Exercises to complete:
a) According to the talk on mindfulness, what does a teaching found in many schools of Buddhism say the awakened are awakened to?
b) List the three things that, in the talk on mindfulness, come right after the words "has the full range of".

Text for analysis:
************
Good morning from a quiet, cloudy San Francisco morning.

It has occurred to me over the years of practicing meditation that we can never remind ourselves too often of just how the process of mindfulness works.

The usual way of being is, "It's me in my world." It's so persistent, and it's just an assumption we make. And mindfulness is to bring attention to me and my world, but not to change it into what it should be. The outrageous proposition of mindfulness is that just how it is, is the ground of awareness. It is the content of awareness. You know, there is within us, I think through our deep dedication to practice, a strong impulse to curate it, to manage it, to influence it in a way that's more appropriate. Of course, "more appropriate" is according to me, whatever our being constructs as appropriate.

There's a teaching that persists in many schools of Buddhism that says the awakened are awakened to the workings of karmic mind. So this is our teacher. The very karmic conditioning that constructs me and my world and interacts with it, and approves and disapproves, and has the full range of feelings and memories and associations around it. This is what's being offered in the practice of awareness.

So with that in mind, to simply notice now this mind this morning, or this afternoon, whatever time zone. How is mind now?

And as you open in that way, can you notice a shift from me constructing something to experiencing me? The shift from the mind that has an agenda to awareness of that mind.

And sometimes we initiate that just by attending to the content, noting, acknowledging.

And as we do that, to notice: is there any impulse to curate? To nudge it over to how it should be?
************
Data supplied:
[PET-MAD-S 1.6 (machine-learned potential)] monoclinic Sc6BC [P2/m], -1.6% biaxial strain in the (001) plane: energy relative to the unstrained cell = 5.155 meV/atom, mean in-plane stress, positive in tension = -2.571 GPa
[PET-OMat-S (machine-learned potential)] ZnAl2O4 spinel [Fd-3m], +1% uniaxial strain along [110], other dimensions held: energy relative to the unstrained cell = 1.046 meV/atom, uniaxial stress, positive in tension = 3.430 GPa
[revTPSS] orthorhombic In2GaAlN4 [Amm2], -0.5% uniaxial strain along [100]: energy relative to the unstrained cell = 0.271 meV/atom, uniaxial stress, positive in tension = -0.984 GPa
[WC] CdAs2 [I4122], -1% biaxial strain in the (110) plane: energy relative to the unstrained cell = 1.813 meV/atom, mean in-plane stress, positive in tension = -1.096 GPa
[MACE-MPA-0 (machine-learned potential)] monoclinic Ag3Au3In2 [C2], +2% biaxial strain in the (001) plane: energy relative to the unstrained cell = 4.230 meV/atom, mean in-plane stress, positive in tension = 1.794 GPa
[PBEsol] monoclinic Si5Ge3Sn2 [Cm], +1.5% uniaxial strain along [001]: energy relative to the unstrained cell = 2.147 meV/atom, uniaxial stress, positive in tension = 2.034 GPa
[rev-vdW-DF2] W2Mo2S5Te3 [P3m1], -2.4% uniaxial strain along [11-20], other dimensions held: energy relative to the unstrained cell = 7.797 meV/atom, uniaxial stress, positive in tension = -5.115 GPa
[MACE-MPA-0 (machine-learned potential)] hexagonal ScFe5 [P6/mmm], +1.5% shear strain between [1-100] and [11-20]: energy relative to the unstrained cell = 0.727 meV/atom, shear stress = 1.142 GPa
[MACE-MPA-0 (machine-learned potential)] orthorhombic LaSc2Si4 [Immm], -0.5% biaxial strain in the (001) plane: energy relative to the unstrained cell = 0.590 meV/atom, mean in-plane stress, positive in tension = -0.977 GPa
[EAM (force field)] tetragonal Co2PdFe4 [I4mm], +1.6% biaxial strain in the (110) plane: energy relative to the unstrained cell = 5.840 meV/atom, mean in-plane stress, positive in tension = 4.728 GPa
[SOGGA] Pb3Sn3Se4Te2 [C2/m], +6.75% shear strain between [010] and [001]: energy relative to the unstrained cell = 6.156 meV/atom, shear stress = 0.942 GPa
[PET-OMat-S (machine-learned potential)] rhombohedral magnesium aluminium oxide [R3m], -1.2% uniaxial strain along [11-20]: energy relative to the unstrained cell = 1.186 meV/atom, uniaxial stress, positive in tension = -3.286 GPa
[EAM (force field)] Cu7Ag2 [P-31m], +1.5% shear strain between [0001] and [1-100]: energy relative to the unstrained cell = 0.374 meV/atom, shear stress = 0.605 GPa
[PET-OMat-S (machine-learned potential)] orthorhombic Sc2VAsO8 [Amm2], +1.5% biaxial strain in the (001) plane: energy relative to the unstrained cell = 3.034 meV/atom, mean in-plane stress, positive in tension = 2.409 GPa
[r2SCAN] La4NiO8 [Cmmm], +1% uniaxial strain along [001], other dimensions held: energy relative to the unstrained cell = 0.674 meV/atom, uniaxial stress, positive in tension = 1.915 GPa
[PET-OMat-S (machine-learned potential)] MoB [I41/amd], +3% uniaxial strain along [001]: energy relative to the unstrained cell = 9.599 meV/atom, uniaxial stress, positive in tension = 9.390 GPa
************
Per-task outputs:
a) The workings of karmic mind.

b) Feelings, memories, associations